Transactions into both Indonesia and southern China are understood to have taken place at $400/t cfr, with Indonesian demand expected to continue through November. Offers of Middle East material into both China and Indonesia are understood to now be around the $340/t cfr price. This price level is supported by the latest QatarEnergy tender (35,000 tonnes) which, reportedly, was awarded above $400/t f.o.b. for November shipment.
OUTLOOK
Urea prices to find floor in near term before advancing. While the urea market has bottomed out with India back in the import market, and interest in Brazil and Europe picking up, prices have been revised lower in CRU’s latest forecast. Looking ahead, key downside risks include possible demand destruction in Europe in the first quarter of next year, due to a lack of clarity over the carbon border adjustment mechanism (CBAM). Demand in Brazil could also be lower than expected, if ammonium sulphate (AS) consumption were to increase. Prices could also come under increased pressure if India steps back from the market at the end of the year.

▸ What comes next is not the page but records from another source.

Relaxed structures: Zn4STe3

In Zn4STe3, every Zn atom was replaced by Mn or Pb. Each began in the structure of Zn4STe3, and the atoms and the lattice relaxed within its symmetry.

Mn4STe3 (R3m), spin-polarized, not the ground state, relaxed in PBEsol:
{"group": "R3m", "cell": {"a": 4.211, "c": 42.476}, "sites": [["Mn", "3a", 0, 0, 0.0038], ["Mn", "3a", 0, 0, 0.2483], ["Mn", "3a", 0, 0, 0.4911], ["Mn", "3a", 0, 0, 0.7588], ["S", "3a", 0, 0, 0.814], ["Te", "3a", 0, 0, 0.0665], ["Te", "3a", 0, 0, 0.3114], ["Te", "3a", 0, 0, 0.5561]]}

Pb4STe3 (R3m), unstable to distortion according to a learned potential, relaxed in r2SCAN:
{"group": "R3m", "cell": {"a": 4.342, "c": 62.805}, "sites": [["Pb", "3a", 0, 0, 0.0033], ["Pb", "3a", 0, 0, 0.25], ["Pb", "3a", 0, 0, 0.4981], ["Pb", "3a", 0, 0, 0.7567], ["S", "3a", 0, 0, 0.8123], ["Te", "3a", 0, 0, 0.0631], ["Te", "3a", 0, 0, 0.3098], ["Te", "3a", 0, 0, 0.5566]]}

Pb4STe3 (R3m), unstable to distortion according to a learned potential, relaxed in PBEsol:
{"group": "R3m", "cell": {"a": 4.336, "c": 59.864}, "sites": [["Pb", "3a", 0, 0, 0.0039], ["Pb", "3a", 0, 0, 0.2507], ["Pb", "3a", 0, 0, 0.4983], ["Pb", "3a", 0, 0, 0.7574], ["S", "3a", 0, 0, 0.8118], ["Te", "3a", 0, 0, 0.0626], ["Te", "3a", 0, 0, 0.3093], ["Te", "3a", 0, 0, 0.556]]}

Mn4STe3 (R3m), held on the lattice of Zn4STe3, spin-polarized, relaxed in r2SCAN:
{"group": "R3m", "cell": {"a": 4.207, "c": 41.114}, "sites": [["Mn", "3a", 0, 0, 0.003], ["Mn", "3a", 0, 0, 0.2475], ["Mn", "3a", 0, 0, 0.4909], ["Mn", "3a", 0, 0, 0.7585], ["S", "3a", 0, 0, 0.8155], ["Te", "3a", 0, 0, 0.067], ["Te", "3a", 0, 0, 0.3116], ["Te", "3a", 0, 0, 0.5562]]}

Mn4STe3 (R3m), held on the lattice of Zn4STe3, spin-polarized, relaxed in PBEsol:
{"group": "R3m", "cell": {"a": 4.175, "c": 40.819}, "sites": [["Mn", "3a", 0, 0, 0.0037], ["Mn", "3a", 0, 0, 0.2473], ["Mn", "3a", 0, 0, 0.4889], ["Mn", "3a", 0, 0, 0.7595], ["S", "3a", 0, 0, 0.8159], ["Te", "3a", 0, 0, 0.0675], ["Te", "3a", 0, 0, 0.3115], ["Te", "3a", 0, 0, 0.5557]]}

Relaxed structures: Mg3CdZn2O6

The amount of N in Mg3CdZn2O6 was varied, by putting it in place of one O atom (site 2 of 6) in cells of 48 and 12 atoms. In each cell the atoms and the lattice relaxed.

N substituting for O (site 2 of 6) in Mg3CdZn2O6 (P3m1), 4.17% N, spin-polarized, relaxed in PBEsol:
{"group": "P3m1", "cell": {"a": 6.09, "c": 15.057}, "sites": [["Cd", "1b", "1/3", "2/3", 0.3327], ["Cd", "3d", 0.3331, 0.1665, 0.3326], ["Mg", "1a", 0, 0, 0.1553], ["Mg", "1a", 0, 0, 0.6722], ["Mg", "1b", "1/3", "2/3", 0.8335], ["Mg", "3d", 0.0002, 0.5001, 0.6719], ["Mg", "3d", 0.3346, 0.1673, 0.8324], ["Mg", "3d", 0.5002, 0.0004, 0.1555], ["N", "1a", 0, 0, 0.919], ["O", "1a", 0, 0, 0.4324], ["O", "1b", "1/3", "2/3", 0.0726], ["O", "1b", "1/3", "2/3", 0.594], ["O", "1c", "2/3", "1/3", 0.2339], ["O", "1c", "2/3", "1/3", 0.7523], ["O", "3d", 0.0002, 0.5001, 0.4327], ["O", "3d", 0.1669, 0.3339, 0.7524], ["O", "3d", 0.1672, 0.3344, 0.2321], ["O", "3d", 0.3332, 0.1666, 0.594], ["O", "3d", 0.3372, 0.1686, 0.0787], ["O", "3d", 0.5005, 0.001, 0.9116], ["Zn", "1c", "2/3", "1/3", 0.5114], ["Zn", "1c", "2/3", "1/3", 0.995], ["Zn", "3d", 0.1637, 0.3275, 0.9931], ["Zn", "3d", 0.1667, 0.3334, 0.5115]]}

N substituting for O (site 2 of 6) in Mg3CdZn2O6 (P3m1), 16.7% N, spin-polarized, relaxed in PBEsol:
12
Lattice="3.0337 0 0 -1.5169 2.6273 0 0 0 15.2493" pbc="T T T"
O 0 1.752 1.239
Mg 1.517 0.876 2.396
O 0 0 3.578
Cd 0 1.752 5.073
O 1.517 0.876 6.6
Zn 0 0 7.773
O 0 1.752 9.039
Mg 1.517 0.876 10.195
O 0 0 11.428
Mg 0 1.752 12.619
N 1.517 0.876 14.016
Zn 0 0 15.163

Relaxed structures: Fe2CoGe

The amount of Cu in Fe2CoGe was varied, by putting it in place of one Fe atom (next to 4 Fe and 4 Ge) in cells of 32, 16 and 8 atoms. In each cell the atoms and the lattice relaxed.

Fe2CoGe (F-43m), spin-polarized, relaxed in TM (VASP):
{"group": "F-43m", "cell": {"a": 5.647}, "sites": [["Co", "4b", 0, 0, 0.5], ["Fe", "4a", 0, 0, 0], ["Fe", "4c", 0.25, 0.25, 0.25], ["Ge", "4d", 0.25, 0.25, 0.75]]}

Cu substituting for Fe (next to 4 Fe and 4 Ge) in Fe2CoGe (F-43m), 6.25% Cu, spin-polarized, relaxed in r2SCAN (VASP):
{"group": "F-43m", "cell": {"a": 11.398}, "sites": [["Co", "4c", 0.25, 0.25, 0.25], ["Co", "4d", 0.25, 0.25, 0.75], ["Co", "24f", 0, 0, 0.2467], ["Cu", "4a", 0, 0, 0], ["Fe", "4b", 0, 0, 0.5], ["Fe", "16e", 0.1248, 0.1248, 0.6248], ["Fe", "16e", 0.1279, 0.1279, 0.1279], ["Fe", "24g", 0.0003, 0.25, 0.25], ["Ge", "16e", 0.1234, 0.1234, 0.3766], ["Ge", "16e", 0.1272, 0.1272, 0.8728]]}

Cu substituting for Fe (next to 4 Fe and 4 Ge) in Fe2CoGe (F-43m), 6.25% Cu, spin-polarized, relaxed in PBEsol (GPAW):
{"group": "F-43m", "cell": {"a": 11.326}, "sites": [["Co", "4c", 0.25, 0.25, 0.25], ["Co", "4d", 0.25, 0.25, 0.75], ["Co", "24f", 0, 0, 0.2494], ["Cu", "4a", 0, 0, 0], ["Fe", "4b", 0, 0, 0.5], ["Fe", "16e", 0.1247, 0.1247, 0.6247], ["Fe", "16e", 0.1265, 0.1265, 0.1265], ["Fe", "24g", 0.0003, 0.25, 0.75], ["Ge", "16e", 0.1246, 0.1246, 0.3754], ["Ge", "16e", 0.1261, 0.1261, 0.8739]]}

Cu substituting for Fe (next to 4 Fe and 4 Ge) in Fe2CoGe (F-43m), 12.5% Cu, spin-polarized, relaxed in r2SCAN (VASP):
{"group": "P-43m", "cell": {"a": 5.713}, "sites": [["Co", "1b", 0.5, 0.5, 0.5], ["Co", "3d", 0, 0, 0.5], ["Cu", "1a", 0, 0, 0], ["Fe", "3c", 0, 0.5, 0.5], ["Fe", "4e", 0.2537, 0.2537, 0.7463], ["Ge", "4e", 0.2517, 0.2517, 0.2517]]}

Cu substituting for Fe (next to 4 Fe and 4 Ge) in Fe2CoGe (F-43m), 12.5% Cu, spin-polarized, relaxed in PBEsol (GPAW):
{"group": "P-43m", "cell": {"a": 5.68}, "sites": [["Co", "1b", 0.5, 0.5, 0.5], ["Co", "3d", 0, 0, 0.5], ["Cu", "1a", 0, 0, 0], ["Fe", "3c", 0, 0.5, 0.5], ["Fe", "4e", 0.2527, 0.2527, 0.7473], ["Ge", "4e", 0.2517, 0.2517, 0.2517]]}

Cu substituting for Fe (next to 4 Fe and 4 Ge) in Fe2CoGe (F-43m), 25% Cu, spin-polarized, relaxed in r2SCAN (VASP):
8
Lattice="0 2.8298 -2.8298 0 2.8298 2.8298 5.9122 0 0" pbc="T T T"
Fe 1.531 1.415 -1.415
Ge 4.415 1.415 -1.415
Cu 0 0 0
Co 2.956 0 0
Co 0 2.83 0
Fe 2.956 2.83 0
Ge 1.497 1.415 1.415
Fe 4.382 1.415 1.415

Cu substituting for Fe (next to 4 Fe and 4 Ge) in Fe2CoGe (F-43m), 25% Cu, spin-polarized, relaxed in PBEsol (GPAW):
8
Lattice="0 2.8311 -2.8311 0 2.8311 2.8311 5.7636 0 0" pbc="T T T"
Fe 1.484 1.416 -1.416
Ge 4.31 1.416 -1.416
Cu 0 0 0
Co 2.882 0 0
Co 0 2.831 0
Fe 2.882 2.831 0
Ge 1.454 1.416 1.416
Fe 4.28 1.416 1.416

Ammonia buoyed in immediate term following Tampa price hike. Prices should continue to retain support in the short term amid ongoing supply constraints both east and west of Suez, although prices should begin to correct downwards as 2026 nears. The market looks very tight through to the end of the year, although some expect supply to improve in the fourth quarter. The commissioning of new capacity in the US Gulf, Baltic Sea and Middle East is likely to apply significant downward pressure on the market, as and when this emerges.
Phosphates prices to fall further but remain elevated. Prices are expected to decline further through the fourth quarter as buyer resistance to high prices grows across the globe. Despite this, prices are still likely to remain historically high, given the limited overall global availability resulting from China exiting the export market until at least the second quarter of 2026.
Potash prices expected to drift lower as demand softens. Prices are expected to remain stable to soft in the short term. Market focus will remain on upcoming contract negotiations, particularly in China, due to their influence on future price trends. Larger-than-expected price declines could occur, however, if falling crop prices negatively affect affordability and potash demand.
Sulphur prices to peak in fourth quarter. Global sulphur prices were adjusted upwards in CRU’s latest forecast, after the market moved to a higher price environment during September. Globally, sulphur price sentiment is likely to remain bullish in the coming weeks. Although sulphur demand in China is likely to decrease, now that the phosphate export window has closed, demand in Indonesia is expected to persist until the end of year. Short-term constraints on FSU-sourced sulphur are also likely to add to market tightness.